These “gig economy” jobs have provided individuals with flexibility and autonomy in their work by allowing workers to choose when and where they want to work — a level of freedom employees do not enjoy.
The tradeoff for independent contractors, however, is that they are not provided with certain rights and protections under the law. Unlike independent contractors, workers classified as employees are subject to certain provisions of California’s Labor Code and Industrial Welfare Commission (IWC) Wage Orders, including but not limited to, entitlement to minimum wage, unemployment insurance, workers’ compensation, expense reimbursements, paid sick leave, health insurance, and social security tax contribution.
Last year, in Dynamex Operations West, Inc. v. Superior Court of Los Angeles, the California Supreme Court redefined the test for determining whether an individual is properly classified as an independent contractor. In doing so, the 3-part “ABC test” set forth in Dynamex for determining “independent contractor” status replaced the 11-point “Borello test” upon which California employers had relied since 1989. Dynamex, however, was subsequently interpreted to only define employees for the purpose of claims brought under the IWC Wage Orders.
Last week, Governor Newsom signed Assembly Bill (AB) 5 into law. Known as the “gig economy bill,” AB 5 codified and expanded the requirements established in last year’s Dynamex decision.
Under Dynamex, now codified as state law under AB 5, in order for a person to be properly classified as an independent contractor, employers carry the burden to show that the individual meets all three elements of the ABC test:
A. The worker is free from the control and direction of the hiring entity in connection with the performance of the work, both under the contract and in fact;
B. The worker performs work that is outside the usual course of the hiring entity’s business; and
C. The worker is customarily engaged in an independently established trade, occupation, or business of the same nature as that involved in the work performance.
In addition to codifying the ABC test, AB 5 also expands the class of individuals who have standing to pursue claims for misclassification. Now, the California Attorney General and certain city attorneys can also seek injunctive relief against an employer to prevent continued misclassification.
AB 5 also expands the applicability of the ABC test to all claims brought under the Labor and Unemployment Insurance Codes.
Neither AB 5 nor Dynamex completely invalidated the test outlined by the California Supreme Court in S. G. Borello & Sons, Inc. v. Department of Industrial Relations. Rather, the Borello test remains relevant not only to claims outside of the Labor and Unemployment Insurance Codes (like harassment or discrimination claims), but also to several exceptions enumerated in AB 5.

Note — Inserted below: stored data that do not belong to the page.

DFT results

Formula; Space group; System; Method; Remark; Result; observed
osbornite (TiN); -; -; PBE; -; atomic volume 9.6 Å³/atom; volume = 9.49 Å³/atom (diffraction)
TiW₃(010) slab; Cmmm, no. 65; thickness t = 6.7 Å; EAM (force field); -; surface energy γ 2.23 J/m2; -
ordered Ga₀.₅Al₀.₅P₀.₇₅As₀.₂₅(010) slab; Cm, no. 8; thickness t = 9.8 Å; HSE06@PBE; -; ionization potential (IP) 5.95 eV; -
WMoCSi; P3m1, no. 156; neutral missing W atom (VW), 36 atoms per supercell, pure elements as reference; PBEsol; -; E_f 3.22 eV; -
Ga4Se3S; P3m1; under +2% of biaxial strain in the (0001) plane; HSE06+D3(BJ); -; "calculated width of the largest electronic gap close to EF 1.310 eV; calculated HOMO-LUMO energy gap ΔEHL 1.310 eV"; -
pyrite-type PtP2; Pa-3; -; PET-OMAD-S (machine-learned potential); -; atomic volume 15.4 Å³/atom; volume = 15.40 Å³/atom (diffraction)
half-Heusler TiPtGe(110) slab; -; thickness t = 4.2 Å; PBEsol; doubtful: the gap is so narrow that the bands may be crossed or inverted; calculated VBM–CBM gap 0.05 eV; -
GaBNSb(11-20) slab; P3m1, no. 156; thickness t = 5.2 Å; vdW-DF-cx; -; D(E) averaged from about 0.2 eV below to about 0.2 eV above EF 0.142 states/eV per atom; -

formula & symmetry & functional & bulk modulus [GPa] \\
\hline
Ti3Co2Ga3 & P-62m & DFT-r2SCAN & 145 \\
Computed values

MgZnSn$_{2}$O$_{6}$ (R3, #146) (P = 6 GPa) was studied in r2SCAN, where its computed band gap equals 2.8 eV. Within HSE06@PBE, a sheet of WTe2 (remark: doubtful: the step to a band edge, which was taken from another method's bands, may not hold here) is found to have a computed band gap of 1.6 eV. W2Cu (Fm-3m) (on the lattice of W2Ni) was studied in PBE, where its computed band gap equals 0.0 eV. ordered Ga$_{0.5}$Al$_{0.5}$N (P3m1, #156) (uniaxial [0001] strain of +1%) was studied in GW (G0W0@PBE), where its computed band gap equals 4.0 eV. Au$_{4}$In$_{3}$Sn (Pmm2, #25) was studied in WC, where its computed band gap equals 0.0 eV. Sc$_{2}$AlGaSb$_{4}$ (P4/mmm, #123) was studied in PBEsol, where its computed band gap equals 0.0 eV. Within SCAN, Ni$_{3}$Cu$_{2}$Al$_{5}$ (P4/mmm, #123) (uniaxial [110] strain of +1.5%) is found to have a computed band gap of 0.0 eV. WMoSe4 (P-6m2) was studied in HSE06@PBE, where its computed band gap equals 1.3 eV. Experiment gives Mo0.5W0.5Se2 (monolayer, P63/mmc) an optical gap of 1.57 eV (monolayer, 300 K, photoluminescence). Within PBEsol, MgVAsO$_{6}$ (Cm, #8) (P = 1.5 GPa) is found to have a computed band gap of 2.0 eV. Ba2SrHf3O9 (Cmmm) (on the lattice of Ba2SrTi3O9) was studied in r2SCAN, where its computed band gap equals 4.4 eV. Within PBE, SnGeSeS3 (P1) is found to have a computed band gap of 1.8 eV. zinc-blende NiO (F-43m) was studied in rSCAN, where its computed band gap equals 0.0 eV. Measurements on NiO (Fm-3m) find a band gap of 4.2 eV (probably from optical gap).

Computed values

Compound  Symmetry  System  Theory  Result
MgCoGeH  P4/nmm, #129  spin-restricted  r²SCAN  formation energy from the elements 0.0 eV/atom
BaTi2Bi2(105) surface  I4/mmm, #139  -  r²SCAN  work function 3.2 eV
Na2NiBr4  Pbam, #55  -  r²SCAN  maximum altermagnetic spin splitting 0.12 eV; average AM spin splitting 0.011 eV; stabilization energy of the best altermagnetic state over the best non-altermagnetic state 1.0 meV per magnetic atom
La2Zn2BN3  Immm, #71  -  r²SCAN  cell volume per atom 17 Å^3/atom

DFT results

## TiAs [P-6m2], -2% biaxial strain in the (0001) plane
DFT (PBEsol) results
lowest optical phonon frequency at Γ (imaginary shown as negative): 258.7 cm^-1

## YV2Ga2 [I4/mmm]
DFT (r2SCAN) results
remark: without LO-TO splitting
ω_max(Γ): 276 cm^-1

## yttrium oxyorthogermanate [No. 36], under biaxial strain of -1% in the (001) plane
DFT (r2SCAN) results
lowest optical phonon frequency at Γ (imaginary shown as negative): 84.56 cm^-1
⟨ε_∞⟩: 3.760
long-wavelength index of refraction (isotropic average): 1.939
measured: unstrained Y2GeO5 (phase not stated): refractive index 1.848

## Al2Ga3P3Sb2 [No. 160]
DFT (r2SCAN) results
cell volume per atom: 23.7 Å^3/atom

## CaMgAsCl [R-3m], at 6 GPa
rVV10 results
lowest optical phonon frequency at Γ (imaginary shown as negative): 89.49 cm^-1

## InGaP2 [R3m]
PET-OMAD-S (machine-learned potential) results
cell volume per atom: 22.7 Å^3/atom

## C4V3Zr [No. 221]
DFT (r2SCAN) results
remark: without LO-TO splitting
ω_max(Γ): 795 cm^-1

## Cu3Pt2 [No. 166]
hybrid DFT (HSE06) results
remark: without LO-TO splitting
ω_max(Γ): 231 cm^-1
Computed values

| Formula | Space group | Functional | Remark | Formation enthalpy [eV/atom] |
|---|---|---|---|---|
| NbMn3Te4 | P-43m | PET-OMat-S (machine-learned potential) | - | -0.2 |
| MgSc2SnN4 | Pmm2, #25 | PET-MAD-S 1.6 (machine-learned potential) | - | -1.3 |
| NaCdPbSb | F-43m, #216 | LDA | - | -0.1 |
| MgGeIn2O5 | P3m1, #156 | LDA | doubtful: it includes the strain energy of another functional's geometry | -1.8 |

Calculated properties

monoclinic SrRuO4F in C2/m by r²SCAN → mean spins with what they induce (Ru) 1 μB
tetragonal EuSi2 (europium disilicide) in I4_1/amd by r²SCAN+U → mean spins with what they induce (Eu) 6.99 μB
hexagonal VS2 (vanadium disulfide) in P6_3mc by r²SCAN → mean spins with what they induce (V) 1 μB
Na2TlMnF8 in C2/m by r²SCAN+U → mean spins with what they induce (Mn) 4 μB
hexagonal CsV3F9 in P6/mmm by r²SCAN → mean spins with what they induce (V) 2.33 μB
Fr2LiGdBr6 in Fm-3m by r²SCAN+rVV10 → mean spins with what they induce (Gd) 7 μB
trigonal EuCd(OH)2Cl2 in P3m1 by r²SCAN+U → mean spins with what they induce (Eu) 6.99 μB
cubic LiTiCoH6 in F-43m by r²SCAN → mean spins with what they induce (Ti) 1.36 μB, mean spins with what they induce (Co) 0.62 μB
tetragonal TaCoRu2 in P4/mmm by r²SCAN → mean spins with what they induce (Co) 1.32 μB
monoclinic CaTiF5 in P2_1/c by r²SCAN+U → mean spins with what they induce (Ti) 1 μB
monoclinic Li2MgIrO4 in P2/m by r²SCAN → mean spins with what they induce (Ir) 0.99 μB
cubic V6PtSn in Pm-3 by r²SCAN (remark: With all its spins parallel, the crystal lies 13 meV per spin above this order in r2SCAN, which is far less than in the model. So its spins don't follow the model, and none of these values can be relied on) → mean spins with what they induce (V) 1.16 μB
Ag2MgCoF6 in P21/c by r²SCAN+U → mean spins with what they induce (Co) 3 μB
tetragonal TiVIn2 in P4/mmm by r²SCAN → mean spins with what they induce (V) 2.23 μB
trigonal Rb3Li2HgF8 in P-3m1 by r²SCAN → mean spins with what they induce (Hg) 0.68 μB
Al3CrS6 in R3 by r²SCAN → mean spins with what they induce (Cr) 3 μB
VCrCo2 in P4/mmm by r²SCAN → mean spins with what they induce (Cr) 2.26 μB, mean spins with what they induce (Co) 1.28 μB
rhombohedral Sc4CoNi2Rh in R-3m by r²SCAN → mean spins with what they induce (Co) 1.67 μB
CaCrO(AsO4) in C2/c by r²SCAN+U → mean spins with what they induce (Cr) 3 μB
monoclinic NaCo2(SeO4)2(OH)·H2O in Cm by r²SCAN+U → mean spins with what they induce (Co) 3 μB
monoclinic CaNbF6 in C2/m by r²SCAN → mean spins with what they induce (Nb) 1 μB
CuU3O10 in P-1 by r²SCAN+U → mean spins with what they induce (Cu) 1 μB
tetragonal NbVIr2 in P4/mmm by r²SCAN (remark: With all its spins parallel, the crystal lies 9.3 meV per spin above this order in r2SCAN, which is far more than in the model. So its spins don't follow the model, and none of these values can be relied on) → mean spins with what they induce (V) 0.89 μB
tetragonal KLiFe2P2 in P4mm by r²SCAN → mean spins with what they induce (Fe) 2.73 μB
orthorhombic MgFeCrO4 in Imma by r²SCAN → mean spins with what they induce (Fe) 4.9 μB, mean spins with what they induce (Cr) 2.92 μB
tetragonal CdMoSbO6 in P4_2nm by r²SCAN+U → mean spins with what they induce (Mo) 1 μB
YTi2O5 in Pmmn by r²SCAN → mean spins with what they induce (Ti) 0.50 μB
trigonal BaRh2O6 in P-31m by r²SCAN (remark: With all its spins parallel, the crystal lies 42 meV per spin above this order in r2SCAN, which is far less than in the model. So its spins don't follow the model, and none of these values can be relied on) → mean spins with what they induce (Rh) 0.65 μB
Cd5MnBr12 in C2/m by r²SCAN+U+rVV10 → mean spins with what they induce (Mn) 5 μB
tetragonal RbMnP in P4/nmm by r²SCAN → mean spins with what they induce (Mn) 4.55 μB
tetragonal La5AuGe2 in I4/mcm by r²SCAN → mean spins with what they induce (Ge) 0.02 μB
monoclinic La8CoZn2 in C2/m by r²SCAN → mean spins with what they induce (Co) 0.93 μB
Computed values

crystal  space group  functional  result
Yb2IrIn8  P4/mmm, No. 123  DFT (r2SCAN)  interband ε2 (3 eV) 9.7; interband ε2 (5 eV) 6.1
Sc3CuGe3  C2/m, No. 12  DFT (r2SCAN)  interband ε2 (0.5 eV) 62; interband ε2 (0.75 eV) 50; interband ε2 (1 eV) 26; interband ε2 (1.25 eV) 17; interband ε2 (1.5 eV) 14; interband ε2 (2 eV) 18
LaIrAs  P63/mmc, No. 194  DFT (r2SCAN)  interband ε2 (3 eV) 12; interband ε2 (5 eV) 8.5
L12 Zr3Al  -  DFT (r2SCAN)  interband ε2 (3 eV) 15; interband ε2 (5 eV) 5.7
La6CoNiAg2  R-3  DFT (r2SCAN)  interband ε2 (3 eV) 11; interband ε2 (5 eV) 5.5
Sc8Ge3PTe4  R-3m, No. 166  DFT (r2SCAN)  interband ε2 (3 eV) 12; interband ε2 (5 eV) 8.4
Co5SiB2  I4/mcm  DFT (r2SCAN)  interband ε2 (0.5 eV) 50; interband ε2 (0.75 eV) 46; interband ε2 (1 eV) 41; interband ε2 (1.25 eV) 26; interband ε2 (1.5 eV) 23; interband ε2 (2 eV) 21
Zr2PdCu3In2  P-4m2, No. 115  DFT (r2SCAN)  interband ε2 (0.5 eV) 34; interband ε2 (0.75 eV) 24; interband ε2 (1 eV) 21; interband ε2 (1.25 eV) 21; interband ε2 (1.5 eV) 20; interband ε2 (2 eV) 14
La2RhSe  Cmcm, No. 63  r2SCAN+rVV10  interband ε2 (3 eV) 11; interband ε2 (5 eV) 9.8
Y2RuIr3P4  P-4m2, No. 115  DFT (r2SCAN)  interband ε2 (0.5 eV) 28; interband ε2 (0.75 eV) 22; interband ε2 (1 eV) 19; interband ε2 (1.25 eV) 16; interband ε2 (1.5 eV) 16; interband ε2 (2 eV) 15
Y2Co2Al  Immm, No. 71  DFT (r2SCAN)  interband ε2 (3 eV) 12; interband ε2 (5 eV) 6.1
YPt2Si  Pnma, No. 62  DFT (r2SCAN)  interband ε2 (0.5 eV) 34; interband ε2 (0.75 eV) 27; interband ε2 (1 eV) 21; interband ε2 (1.25 eV) 23; interband ε2 (1.5 eV) 21; interband ε2 (2 eV) 20
FeCoAl2  Pmma  DFT (r2SCAN)  interband ε2 (0.5 eV) 44; interband ε2 (0.75 eV) 27; interband ε2 (1 eV) 24; interband ε2 (1.25 eV) 26; interband ε2 (1.5 eV) 19; interband ε2 (2 eV) 18
La6Mg2N  Fm-3m  DFT (r2SCAN)  interband ε2 (3 eV) 6.6; interband ε2 (5 eV) 2.9
ZrIrGe2  Immm, No. 71  DFT (r2SCAN)  interband ε2 (0.5 eV) 34; interband ε2 (0.75 eV) 29; interband ε2 (1 eV) 18; interband ε2 (1.25 eV) 19; interband ε2 (1.5 eV) 20; interband ε2 (2 eV) 20
Sr2RhPdAl6  R-3m, No. 166  DFT (r2SCAN)  interband ε2 (3 eV) 14; interband ε2 (5 eV) 5.2
C24H24F6PS16  P-1, No. 2  r2SCAN+rVV10  interband ε2 (0.5 eV) 0.15; interband ε2 (0.75 eV) 0.25; interband ε2 (1 eV) 1.8; interband ε2 (1.25 eV) 1.4; interband ε2 (1.5 eV) 0.11; interband ε2 (2 eV) 0.17
Pt5GeSi  P4/mmm, No. 123  DFT (r2SCAN)  interband ε2 (0.5 eV) 10; interband ε2 (0.75 eV) 12; interband ε2 (1 eV) 18; interband ε2 (1.25 eV) 35; interband ε2 (1.5 eV) 51; interband ε2 (2 eV) 45
LaCu  Pm-3m, No. 221  DFT (r2SCAN)  interband ε2 (0.5 eV) 25; interband ε2 (0.75 eV) 23; interband ε2 (1 eV) 19; interband ε2 (1.25 eV) 15; interband ε2 (1.5 eV) 15; interband ε2 (2 eV) 14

These exceptions are broken down into seven categories:
Note that nothing stops the California Supreme Court from changing the application of the Borello test once more to the above, the same way it did under Dynamex.
The California Supreme Court did not address whether its decision in Dynamex would apply retroactively. While the Ninth Circuit in Vazquez v. Jan-Pro Franchising Int’l, Inc. concluded in May 2019 that Dynamex applies retroactively, it subsequently withdrew its opinion in July 2019 and certified the question for the California Supreme Court to answer.
AB 5 included a statement that the codification of the ABC test was simply declarative of existing law. The new law makes clear that the ABC does in fact apply retroactively. It also states that the specific exceptions to the ABC test are to be applied retroactively to the extent they would relieve an employer from liability from existing claims and actions.
However, attempts to apply Dynamex and AB 5 retroactively will most likely still meet legal challenges, despite what AB 5 says. The California Supreme Court has made clear that it is for the courts to decide what is declarative of existing law, not the legislature. It remains to be seen what retroactive effect, if at all, AB 5 will have on existing or prior claims.
AB 5 takes effect on January 1, 2020 for purposes of claims under the Unemployment Insurance Code and all other provisions of the Labor Code. As of July 1, 2020, the ABC test will apply for purposes of workers’ compensation as well.
Employers using independent contractors should carefully evaluate whether they are doing so in compliance with California law. Not only has the test tightened with the clear intent to limit sharply the number of independent contractors, employers can face significant past wage and tax liability, as well as substantial civil penalties. While there are some carve-outs to AB 5, these exceptions come with limitations and in some cases, expiration dates.